Cross-Sections of 3D Figures

Imagine taking a straight knife and slicing perfectly through a block of cheese. When you pull the two pieces apart, the shape of the newly exposed flat surface is called a cross-section.

In geometry, a cross-section is the two-dimensional ($2\text{D}$) shape that is created when a three-dimensional ($3\text{D}$) figure is sliced by a flat plane. The shape of the cross-section depends entirely on the $3\text{D}$ object and the angle of the slice.

Slicing Common 3D Figures

Let's look at the different shapes you can create by slicing standard $3\text{D}$ figures in various ways:

1. The Cube

A cube is made up of six identical square faces.

• Horizontal or Vertical Slice (Parallel to a face): Slicing straight across or straight down gives you a square.
• Diagonal Slice (Through opposite edges): Slicing from a top edge to an opposite bottom edge gives you a rectangle.
• Corner Slice: Slicing off just a corner of the cube gives you a triangle.

2. The Cylinder

A cylinder has two circular bases and a curved surface (like a soup can).

• Horizontal Slice (Parallel to the base): Slicing straight across gives you a circle.
• Vertical Slice (Perpendicular to the base): Slicing straight down from the top base to the bottom base gives you a rectangle.
• Angled Slice: Slicing at an angle through the curved side gives you an ellipse (an oval shape).

3. The Square-Based Pyramid

A pyramid has a square base and four triangular faces that meet at a top point (the apex).

• Horizontal Slice (Parallel to the base): Slicing straight across gives you a smaller square.
• Vertical Slice (Through the apex): Slicing straight down from the top point to the base gives you a triangle.
• Angled Slice: Slicing at an angle through the sides can give you a trapezoid.

4. The Sphere

A sphere is perfectly round in every direction (like a basketball).

• Any Slice: No matter what angle you slice a sphere from, the cross-section will always be a circle.
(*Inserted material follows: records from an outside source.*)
Relaxed structures from a DFT study of the aqueous cleavage of the Si-N bond of Si(NH2)(OH)2-NHSiH3 (a cluster model of silicon nitride) by OH⁻; 3 further explicit waters

They can include metastable forms and fragments. Learned potentials proposed many of the starting structures.

The reactants' complex (15 H, 2 N, 6 O and 2 Si atoms, charge -1, singlet), relaxed in B3LYP-D4 in a continuum of water:
25
pbc="F F F"
N -0.775 -1.34 0.251
Si 0.56 -0.257 0.582
O 1.04 0.502 -0.736
O -0.028 0.781 1.75
N 1.827 -1.166 1.347
Si 1.784 -2.765 1.985
O -1.783 2.548 0.431
O 0.641 3.095 -0.813
O -2.56 0.363 -1.14
O -0.406 0.562 -2.923
H -0.612 -2.081 -0.432
H -1.246 -1.748 1.06
H -0.284 -0.271 -3.4
H -0.686 1.43 1.41
H 2.733 -0.7 1.408
H 1.624 -3.814 0.939
H 0.658 -2.955 2.939
H 3.062 -3.022 2.697
H -0.998 2.875 -0.068
H 0.585 3.326 -1.752
H 0.836 2.102 -0.796
H -2.035 -0.283 -0.592
H -2.152 1.836 -0.145
H 0.172 0.483 -2.095
H -1.957 0.499 -1.906

The products' complex (15 H, 2 N, 6 O and 2 Si atoms, charge -1, singlet), relaxed in B3LYP-D4 in a continuum of water:
25
pbc="F F F"
N -2.522 0.042 0.487
Si -1.225 1.182 0.753
O -0.23 0.502 1.881
O -1.744 2.52 1.617
N 0.98 -1.852 1.012
Si 2.538 -1.521 0.317
O -0.568 1.573 -0.641
O 1.829 2.661 -0.655
O -1.367 -2.116 -0.958
O -0.103 -0.17 -2.527
H -3.019 -0.27 1.323
H -3.218 0.325 -0.204
H 0.223 -0.343 1.607
H -2.259 3.167 1.115
H 0.971 -2.507 1.797
H 2.363 -0.481 -0.724
H 3.425 -1.021 1.395
H 3.2 -2.698 -0.313
H 0.237 -2.12 0.352
H 0.901 2.267 -0.632
H 1.692 3.618 -0.654
H -0.878 -1.564 -1.609
H -1.813 -1.429 -0.396
H 0.86 -0.275 -2.551
H -0.271 0.51 -1.792

An intermediate (15 H, 2 N, 6 O and 2 Si atoms, charge -1, singlet), relaxed in B3LYP-D4 in a continuum of water:
25
pbc="F F F"
N -0.63 -1.201 1.725
Si 0.615 -0.207 0.337
O 1.714 -1.404 0.838
O 1.808 0.613 -0.665
N 0.422 1.209 1.344
Si 1.136 2.735 0.998
O -0.479 -0.582 -0.809
O 0.04 0.376 -3.152
O -2.919 0.284 -0.398
O -1.165 -3.088 -1.122
H -0.759 -2.171 1.43
H -1.563 -0.782 1.758
H 2.557 -1.303 0.373
H 1.5 0.731 -1.577
H -0.179 1.181 2.164
H 0.77 3.312 -0.324
H 2.619 2.779 1.107
H 0.616 3.683 2.028
H -0.269 -1.224 2.682
H -0.191 -0.042 -2.251
H 0.374 -0.355 -3.692
H -1.972 -0.035 -0.547
H -2.826 1.212 -0.138
H -0.876 -2.127 -0.994
H -0.341 -3.596 -1.116

An intermediate (15 H, 2 N, 6 O and 2 Si atoms, charge -1, singlet), relaxed in B3LYP-D4 in a continuum of water:
25
pbc="F F F"
N 0.976 -0.81 0.135
Si -0.074 0.53 -0.362
O -1.174 1.191 0.758
O 1.133 1.743 0.211
N -0.036 1.135 -2.008
Si -0.73 0.395 -3.394
O -1.319 -0.693 -0.799
O -1.865 -2.324 1.36
O 1.582 1.395 2.899
O 0.453 -1.268 2.773
H 1.978 -0.623 0.117
H 0.801 -1.703 -0.325
H -0.816 1.966 1.212
H 1.971 1.716 -0.271
H 0.545 1.953 -2.186
H -0.321 1.202 -4.58
H -0.27 -1 -3.641
H -2.219 0.362 -3.394
H -2.195 -0.298 -0.906
H -1.676 -1.759 0.568
H -1.165 -2.064 1.991
H 1.215 0.497 3.029
H 1.462 1.552 1.927
H 0.69 -1.135 1.796
H 1.054 -1.959 3.091

An intermediate (15 H, 2 N, 6 O and 2 Si atoms, charge -1, singlet), relaxed in B3LYP-D4 in a continuum of water:
25
pbc="F F F"
N -1.131 2.325 1.052
Si -0.82 0.95 -0.422
O -0.581 -0.172 -1.717
O -1.632 -0.09 0.604
N 0.903 1.21 -0.211
Si 2.061 0.615 -1.354
O 0.717 -3.156 1.141
O 1.549 -0.662 2.029
O -1.169 -2.46 -0.437
O -1.7 2.052 -1.357
H -2.132 2.433 1.233
H -0.702 2.043 1.938
H -0.759 -1.106 -1.431
H -1.583 -1.043 0.279
H 1.229 1.993 0.355
H 3.377 1.178 -0.933
H 2.202 -0.861 -1.336
H 1.846 1.05 -2.758
H 0.329 -3.646 1.88
H 1.291 -0.051 1.308
H -0.074 -2.94 0.512
H -1.87 -3.087 -0.66
H -1.828 1.719 -2.257
H 1.248 -1.551 1.719
H -0.772 3.256 0.823

An intermediate (15 H, 2 N, 6 O and 2 Si atoms, charge -1, singlet), relaxed in B3LYP-D4 in a continuum of water:
25
pbc="F F F"
N 1.203 2.341 -0.395
Si 0.04 0.748 -0.571
O -1.137 1.561 0.273
O 0.115 1.041 -2.226
N -1.274 -0.818 -0.893
Si -0.459 -2.387 -1.093
O -0.076 -0.916 2.56
O 1.055 -0.242 0.17
O -2.479 -0.265 1.529
O 3.508 0.244 0.846
H 2.105 2.21 -0.862
H 0.783 3.188 -0.787
H -1.766 0.949 0.789
H -0.395 0.465 -2.81
H -1.934 -0.627 -1.655
H -1.43 -3.323 -1.721
H 0.695 -2.252 -2.007
H -0.074 -2.931 0.221
H -1.864 -0.808 -0.02
H 2.537 0.081 0.588
H 0.401 -0.703 1.714
H -3.402 -0.185 1.807
H 3.466 0.813 1.627
H -1.023 -0.718 2.326
H 1.404 2.534 0.589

Slicing exactly through the center gives the largest possible circle.

Example Problems

Example 1: What shape results from slicing a cube horizontally? Answer: Because the slice is parallel to the flat square base of the cube, the resulting cross-section is a square.

Example 2: What shape results from slicing a cylinder at an angle? Answer: If you slice a cylinder at an angle (not parallel to the circular base and not straight down), the cut is stretched out. This creates an ellipse.

Example 3: What possible cross-sections can a pyramid have? Answer: Depending on how you slice a square-based pyramid, you can get a square (parallel to the base), a triangle (vertically through the top point), or a trapezoid (at an angle through the sides).